Japan bank deal sets path for consolidation by regional lenders

Two Nagasaki banks cleared antitrust hurdles by giving up clients to lower market share

From left, Shinwa Bank President Shunsuke Yoshizawa, Fukuoka Financial Group President Takashige Shibato and Eighteenth Bank President Takujiro Mori. (Photo by Nozomu Ogawa)

TOKYO -- The merger of two regional banks in southern Japan, approved after two and a half years of antitrust negotiations, offers a model for lenders in rural areas whose consolidation plans face similar regulatory challenges.

Upon getting the green light from the Fair Trade Commission, Fukuoka Financial Group and Eighteenth Bank announced Friday that they will integrate operations in April 2019.

Their method of letting customers switch to rival lenders to lower market share could offer an answer to other rural lenders seeking merger partners within the same prefectures, potentially setting off a wave of consolidation.

"With the future population structure in mind, we have to [merge] now or else we cannot maintain the regional financial system," Fukuoka Financial President Takashige Shibato said.

The approval was hard-won. The FTC had taken issue with the monopoly the combined bank would enjoy in Nagasaki Prefecture. Fukuoka Financial, headquartered in Fukuoka Prefecture, owns Shinwa Bank, based in Nagasaki -- the same prefecture where Eighteenth Bank's home office is.

Had the merger gone through without any mitigating steps, the two banks would have controlled nearly 80% of Nagasaki Prefecture's market for loans to small and midsize companies. 

The merger was initially announced in February 2016 and slated to take effect in April 2017. But the partners could not put together a proposal acceptable to the FTC and indefinitely suspended the merger in July 2017.

The breakthrough came after the two banks devised a scheme to let clients refinance with competing lenders. Borrowers would switch nearly 100 billion yen ($899 million) in loans to 20 lenders operating in the region.

This would reduce the combined market share of Fukuoka Financial and Eighteenth Bank to roughly 65% from the approximately 75% in January. Lowering the market share "was a wrenching decision," Shibato said.
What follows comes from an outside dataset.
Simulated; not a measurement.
{"formula": "NaSr2SbO", "space_group": "P4/mmm", "property": "refractive index and optical absorption", "method": {"name": "r²SCAN+rVV10 by independent particles, moved to HSE06's gap, without excitons, local fields, phonons or spin–orbit coupling", "program": "dft", "known_error": "In our tests on 54 crystals with direct gaps over 1.2 eV, it missed the refractive index measured below the gap by 3% on average, while Abbe numbers were about a quarter too high, and absorption near the edge was often only half the measured."}, "notes": ["If p, d or f levels of Sb form a band edge, spin–orbit coupling mixes them, which can shrink the spread between polarisations.", "The remaining notes are on the crystal's structure and ground state.", "Without spin–orbit coupling, a narrow gap in r²SCAN+rVV10 of a compound of Sb, Te, Hg or Tl can be too wide as well as too narrow.", "With spin–orbit coupling a gap in r²SCAN+rVV10 is usually too narrow, so it needn't be nearer the real one than the gap without."], "caution": "Some of these results are doubtful; see the notes after them.", "structure": {"cell": {"a": 5.06, "c": 4.749}, "sites": [["Na", "1a", 0, 0, 0], ["Sr", "2e", 0, 0.5, 0.5], ["Sb", "1c", 0.5, 0.5, 0], ["O", "1b", 0, 0, 0.5]], "relaxed_in": "r²SCAN+rVV10", "starting_structure": "a calculated one from the Alexandria database"}, "values": {"refractive_index_at_long_wavelengths": 2.63, "electronic_permittivity": 6.89, "refractive_index_at_589_nm": 2.82, "refractive_index_at_589_nm_by_polarisation": {"across c": 2.87, "along c": 2.75}, "birefringence_at_long_wavelengths": 0.199, "birefringence_at_589_nm": 0.122, "abbe_number": null, "onset_of_direct_absorption_at_1_per_μm_eV": 1.07, "onset_above_band_gap_eV": 0.08, "onset_of_direct_absorption_at_10_per_μm_eV": 2.44, "direct_absorption_at_589_nm_per_μm": 7.4, "efficiency_of_an_ideal_solar_cell_0.5_μm_thick_by_direct_absorption_percent": 28.5}, "ground_state": {"method": "r²SCAN+rVV10", "program": "dft", "energy_above_hull_meV_per_atom": 14, "magnetic_order": "none"}, "notes_on_the_results": {"notes": ["Every transition is moved up by 0.25 eV, which makes the least direct gap 0.99 eV, as in HSE06. That is also its band gap.", "The transition across r²SCAN+rVV10's least direct gap, at Γ, is allowed: its Kane energy 2|p|²/m is 1.96 eV, as a mean over polarisations (0.00 across c and 5.9 along c).", "Some polarisation reaches 1 per μm at 1.00 eV, and at 1.39 eV all of them do, a spread of 0.39 eV. By axis, it is first reached at 1.39 eV across c and 1.00 eV along c.", "Up to 8 eV, the mean ε₂, smoothed by 0.1 eV, has a peak of 12 at 4.3 eV.", "Light of 589 nm lies above the direct gap, so the index there is the real part of a complex one, which we haven't tested and which can change fast with the wavelength. The mean index rises by 0.1104 from 656 to 486 nm, for an Abbe number of 16.5, which doesn't count, since the crystal absorbs at or near those wavelengths.", "Sunlight (AM1.5G) offers 48.9 mA/cm² above the band gap of 0.99 eV, of which a film 500 nm thick on a mirror, with no reflection at its front, absorbs 44.3. With only the radiative loss of a perfect absorber with that gap, a film's efficiency would be 28.5%.", "Spin–orbit coupling, which is left out, narrows the least direct gap by 0.12 eV, and may move the onsets by as much.", "The onsets share the error of HSE06's gap. In our tests on 27 semiconductors to which it gave under 1 eV, HSE06 missed the measured gap by 0.2 eV on average."]}, "run_times": {"this_property": ["HSE06 single point (5 atoms, 128 k-points): 9 s on 16 vCPUs (Intel Xeon).", "r²SCAN+rVV10 single point with independent-particle optics (5 atoms, 250 k-points, 58 bands, k·p interpolation between the k-points): 26 s on 4 vCPUs (Intel Xeon).", "r²SCAN+rVV10 single point with independent-particle optics (5 atoms, 250 k-points, 1 k-point for the optics, 19 empty bands): 12 s on 4 vCPUs (Intel Xeon).", "Together these used 4.9 vCPU-minutes."]}}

Lenders taking over the loans announced that they were bolstering marketing operations in Nagasaki Prefecture. And the FTC concluded that the move helped preserve borrowing options for small and midsize businesses.
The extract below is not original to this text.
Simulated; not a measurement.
{"formula": "HfTeSe4", "space_group": "P2/m", "property": "one free layer's structure and bands, and the energy to peel it off the crystal", "method": {"name": "r²SCAN+rVV10, with HSE06 for the gap that is marked so", "program": "dft", "known_error": "In our tests its exfoliation energies lay within the wide scatter of measurements for three crystals and 35% under the one measurement for a fourth, the gaps of 11 monolayers were on average a fifth narrower than tunnelling spectra give on a substrate (which itself narrows them), and the ionisation energies of three dichalcogenides were within 0.15 eV of the usual values on a substrate, so that with the narrow gaps their affinities came out 0.4 to 0.6 eV too large, while wide-gap BN's ionisation energy was 1.5 eV too small. Those tests were all without HSE06."}, "notes": ["X lies along the layer's a, and Y along its b.", "The layer's other figures leave out spin–orbit coupling.", "The shortest contact between the crystal's layers is Se–Se.", "The layer was relaxed with about 14 Å of vacuum between its images, keeping its symmetry, and wasn't tested for distortions or unstable vibrations. Its cell is converged to about 0.3% by its stress, with any steps made between relaxations in fixed cells.", "The space group and the ground state are the bulk crystal's, as are the sizes of the errors in the later notes, though their warnings about the method hold for the layer too.", "The remaining notes are on the crystal's structure and ground state.", "Without spin–orbit coupling, a narrow gap in r²SCAN+rVV10 of a compound of Sb, Te, Hg or Tl can be too wide as well as too narrow.", "With spin–orbit coupling a gap in r²SCAN+rVV10 is usually too narrow, so it needn't be nearer the real one than the gap without."], "caution": "Some of these results are doubtful; see the notes after them.", "values": {"exfoliation_energy_meV_per_Å2": 17.8, "exfoliation_energy_meV_per_atom": 77, "layer_band_gap_eV": 1.23, "layer_gap_is_direct": true, "layer_valence_top_at": "Y", "layer_conduction_bottom_at": "Y", "layer_band_gap_hse06_eV": 1.5, "layer_band_gap_with_spin_orbit_eV": 1.09, "layer_ionisation_energy_eV": 5.8, "layer_electron_affinity_eV": 4.57, "layer_magnetic_order": "none", "layer_thickness_between_outermost_nuclei_Å": 3.19, "layer_strain_when_freed_percent": 0.0, "layer_spacing_in_the_crystal_Å": 6.17, "shortest_contact_between_layers_Å": 3.72}, "structure": {"free_layer": {"layer_group_in_its_standard_setting": "p2/m11", "cell": {"a": 3.836, "b": 6.791, "gamma": 90.0}, "columns": ["element", "x", "y", "height_Å"], "atoms": [["Hf", 0.0, 0.0, 0.0], ["Te", 0.5, 0.5, 0.0], ["Se", 0.0, 0.3177, -1.593], ["Se", 0.5, 0.8404, -1.54], ["Se", 0.5, 0.1596, 1.54], ["Se", 0.0, 0.6823, 1.593]], "relaxed_in": "r²SCAN+rVV10"}, "bulk_crystal": {"cell": {"a": 6.168, "b": 3.836, "c": 6.791, "beta": 90.71}, "sites": [["Hf", "1a", 0, 0, 0], ["Te", "1f", 0, 0.5, 0.5], ["Se", "2m", 0.258, 0, 0.32], ["Se", "2n", 0.2507, 0.5, 0.8436]], "relaxed_in": "r²SCAN+rVV10", "starting_structure": "a calculated one from the Materials Project"}}, "ground_state": {"method": "r²SCAN+rVV10", "program": "dft", "energy_above_hull_meV_per_atom": 31, "magnetic_order": "none"}, "notes_on_the_results": {"notes": ["Where the edges lie is less sure than the gap, since other valleys may come close.", "In HSE06, by the DFT code, at the same positions and without spin–orbit coupling, the layer's gap is 1.50 eV, direct or nearly so. The crystal's gap in HSE06 is 1.20 eV.", "In the DFT code's r²SCAN+rVV10, the layer's gap is 1.09 eV with spin–orbit coupling and 1.23 eV without."]}, "run_times": {"this_property": ["r²SCAN+rVV10 single point, 11 runs (6 atoms): from 11 s (16 k-points, cell with vacuum) to 27 s (240 k-points) on 4 vCPUs (AMD EPYC), summing to 3.2 min.", "r²SCAN+rVV10 single point (6 atoms, 240 k-points): 10 s on 16 vCPUs (AMD EPYC).", "r²SCAN+rVV10 relaxation in a fixed cell, 3 runs (6 atoms, 40 k-points, cell with vacuum): from 9 s (5 steps) to 11 s (4 steps) on 16 vCPUs (AMD EPYC), summing to 30 s.", "r²SCAN+rVV10 single point with band energies, 2 runs (6 atoms, 24 k-points, bands at 51 k-points, cell with vacuum): 10 s each on 16 vCPUs (AMD EPYC).", "r²SCAN+rVV10 single point with band energies, 2 runs (6 atoms, 24 k-points, bands at 12 k-points, cell with vacuum): 12 to 13 s each on 4 vCPUs (AMD EPYC).", "HSE06 single point with band energies (6 atoms, 32 k-points, bands at 3 k-points, cell with vacuum): 21 s on 32 vCPUs (AMD EPYC).", "HSE06 single point with band energies (6 atoms, 96 k-points, bands at 6 k-points): 22 s on 16 vCPUs (AMD EPYC).", "r²SCAN+rVV10+SOC single point with band energies, 2 runs (6 atoms, 16 k-points, cell with vacuum): 6 s (with a search for the band edges over many further k-points) and 10 s (bands at 10 k-points) on 16 vCPUs (AMD EPYC).", "Together these used 52 vCPU-minutes."]}}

For other locations, such as remote islands, where Fukuoka Financial and Eighteenth Bank would hold a total monopoly post-merger, the duo proposed a third-party monitor to ensure fair interest rates.  

Their scheme could offer an answer to other regional banks prevented from merging because of the outsize market shares that would result. "Transferring debt will become a pillar of the measures to resolve the problem," said Masanori Fukamachi, director of the FTC's mergers and acquisitions division.
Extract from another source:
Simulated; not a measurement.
{"formula": "KTl2Ni2F7", "space_group": "I4/mmm", "property": "relaxed structure and formation energy", "method": {"name": "r²SCAN+U (U = 2.4 eV on Ni)", "program": "our DFT code", "known_error": "On oxides and halides with a U in our tests, it missed measured formation enthalpies by 0.03 eV per atom and volumes by 1% on average. Its competing phases and elements may have used any of our builds. Put on one zero, their energies agreed within 0.13 meV per atom in nine of ten, but about one magnetic run in fifty ended in another state."}, "notes": ["A learned potential took the relaxation's first steps, and DFT finished it. No distortion of lower symmetry was looked for, except any that an order of spins or orbitals brings, so the crystal may be unstable against one.", "The values with spin–orbit coupling rest on a further run, with no atom moved and the spins started along c. All the others leave it out. In our tests on six compounds, our DFT code and VASP differed by 0.01 eV per atom on average in the coupling's effect on the formation energy.", "The hull is built from a list of measured and predicted phases of these elements, in the same method. Most of those were relaxed by a learned potential and then loosely by DFT, which in a few left the potential's cell as it was.", "The energies of the metals with a U, and of O₂, F₂ and Cl₂, each have a shift that is fitted to measured formation enthalpies.", "In our tests on fluorides of Cr and Co, the method favoured the metal's higher valence by about 0.2 eV per metal atom, which bears on the energy above the hull.", "A label such as F1 counts that element's sites, in the structure's order.", "The formation energy is relative to bcc K, hcp Tl, Ni's fitted energy and F₂'s fitted energy.", "Our list of phases has no other structure of this formula, so none was compared.", "Its gap is called direct or indirect in the zone of the magnetic cell, which is twice as large as the crystal's primitive cell and folds its bands.", "In our tests on five chlorides and bromides, the gap in r²SCAN with a U was up to 1.5 eV too narrow. We have tested no fluoride, whose gap may be several eV too narrow.", "With spin–orbit coupling a gap in r²SCAN+U is usually too narrow, so it needn't be nearer the real one than the gap without.", "r²SCAN+U can choose the wrong magnetic order, or give one to a crystal that really has none."], "values": {"formation_energy_eV_per_atom": -2.344, "energy_above_hull_meV_per_atom": 0, "band_gap_eV": 4.14, "gap_is_direct": true, "least_direct_gap_eV": 4.14, "density_g_per_cm3": 6.46, "volume_Å3_per_atom": 14.96, "magnetic_order": "antiferromagnetic", "kind_of_order_is_decided_in_this_method": true, "net_moment_μB_per_formula_unit": 0.0, "formation_energy_with_spin_orbit_eV_per_atom": -2.311, "band_gap_with_spin_orbit_eV": 3.95, "dimensions_of_bonding": 3, "is_polar": false, "nearest_neighbours_Å": {"Ni–F": 1.98, "K–F": 2.83, "Tl–F": 2.85}, "neighbours": {"K": "12 F (8 at 2.83 and 4 at 2.85 Å) [KF₁₂ cuboctahedron]", "Tl": "9 F (4 at 2.85, 4 at 2.91 and 1 at 2.98 Å)", "Ni": "6 F (1 at 1.98 and 5 at 2.01 Å) [NiF₆ octahedron]", "F1": "2 Ni at 2.01 Å (180° apart) and 4 K at 2.85 Å", "F2": "1 Ni at 1.98 Å and 5 Tl (4 at 2.85 and 1 at 2.98 Å)", "F3": "2 Ni at 2.01 Å (179° apart), 2 K at 2.83 Å and 2 Tl at 2.91 Å"}, "shortest_distances_of_other_pairs_Å": {"K–Ni": 3.48, "Tl–Ni": 3.53}, "lowest_mixture_of_other_formulas": [{"formula": "Tl2NiF4", "space_group": "I4/mmm", "share_of_atoms": 0.583, "formation_energy_eV_per_atom": -2.107, "structure_is_from": "the Materials Project"}, {"formula": "KNiF3", "space_group": "Pm-3m", "share_of_atoms": 0.417, "formation_energy_eV_per_atom": -2.675, "structure_is_from": "the Materials Project"}], "energy_above_that_mixture_meV_per_atom": 0}, "structure": {"cell": {"a": 4.029, "c": 22.111}, "sites": [["K", "2a", 0, 0, 0], ["Tl", "4e", 0, 0, 0.1849], ["Ni", "4e", 0, 0, 0.4093], ["F", "2b", 0, 0, 0.5], ["F", "4e", 0, 0, 0.3196], ["F", "8g", 0, 0.5, 0.0897]], "relaxed_in": "r²SCAN+U (U = 2.4 eV on Ni)", "before_relaxation": {"source": "a calculated one from the Alexandria database", "space_group": "I4/mmm", "cell": {"a": 4.094, "c": 22.418}, "sites": [["K", "2a", 0, 0, 0], ["Tl", "4e", 0, 0, 0.1847], ["Ni", "4e", 0, 0, 0.409], ["F", "2b", 0, 0, 0.5], ["F", "4e", 0, 0, 0.3193], ["F", "8g", 0, 0.5, 0.0899]]}}, "notes_on_the_results": {"notes": ["Through its 9 F, Tl shares faces with 4 Tl and 4 Ni, edges with 4 Tl, and corners with 4 Tl and 1 Ni. Through its 6 F, Ni shares faces with 4 Tl, and corners with 1 Tl and 5 Ni (Ni–F–Ni 179 to 180°). That count leaves out K.", "Occupations of the d shells' natural orbitals, out of 1 for each spin, with U = 2.4 eV on Ni: Ni, majority 1.00 × 3, 0.99 × 2 and minority 1.00 × 3, 0.11, 0.10."]}, "run_times": {"relaxation_and_ground_state": ["The learned potential PET-OMat, first guess at the structure, which DFT may not use (12 atoms): 7 s on 4 vCPUs (AMD EPYC).", "Our DFT code, r²SCAN+U single point, 10 runs: from 10 s (12 atoms, 49 k-points, light settings) to 27 s (24 atoms, 32 k-points, spin-polarised, light settings) on 4 vCPUs (Intel Xeon), summing to 2.8 min.", "Our DFT code, r²SCAN+U single point, 2 runs (24 atoms, 36 k-points, spin-polarised, light settings): 11 to 18 s each on 16 vCPUs (Intel Xeon).", "Our DFT code, r²SCAN+U relaxation (12 atoms, 49 k-points, spin-polarised, 6 steps): 15 s on 4 vCPUs (Intel Xeon).", "Our DFT code, r²SCAN+U relaxation, 2 runs (spin-polarised): 11 s (12 atoms, 243 k-points, 2 steps) and 19 s (24 atoms, 100 k-points, 5 steps) on 16 vCPUs.", "Our DFT code, r²SCAN+U single point with band energies, 7 runs (24 atoms, spin-polarised): from 10 s (24 k-points, bands at 13 k-points) to 74 s (100 k-points, bands at 38 k-points) on 16 vCPUs, summing to 4.7 min.", "Our DFT code, r²SCAN+U+SOC single point with band energies, 2 runs (24 atoms, 24 k-points): 44 s (bands at 13 k-points) and 55 s (with a search for the band edges over many further k-points) on 16 vCPUs (Intel Xeon).", "Together these used 2.2 vCPU-hours."]}}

"This case will set a precedent," he said.

Bank mergers used to focus on building scale across prefectural lines and surviving stiff competition in urban markets. But now, regional banks are considering consolidating with peers in the same prefectures as the Bank of Japan's negative-rate policy and population decline eat into earnings.

Thirteen prefectures are home to at least three competing banks. The Nagasaki merger gives them another option, a Financial Services Agency official said. On the other hand, they face the real prospect of ceding business to rivals before getting the go-ahead.

"Do we need to sweat this much before we can consolidate?" an industry insider asked.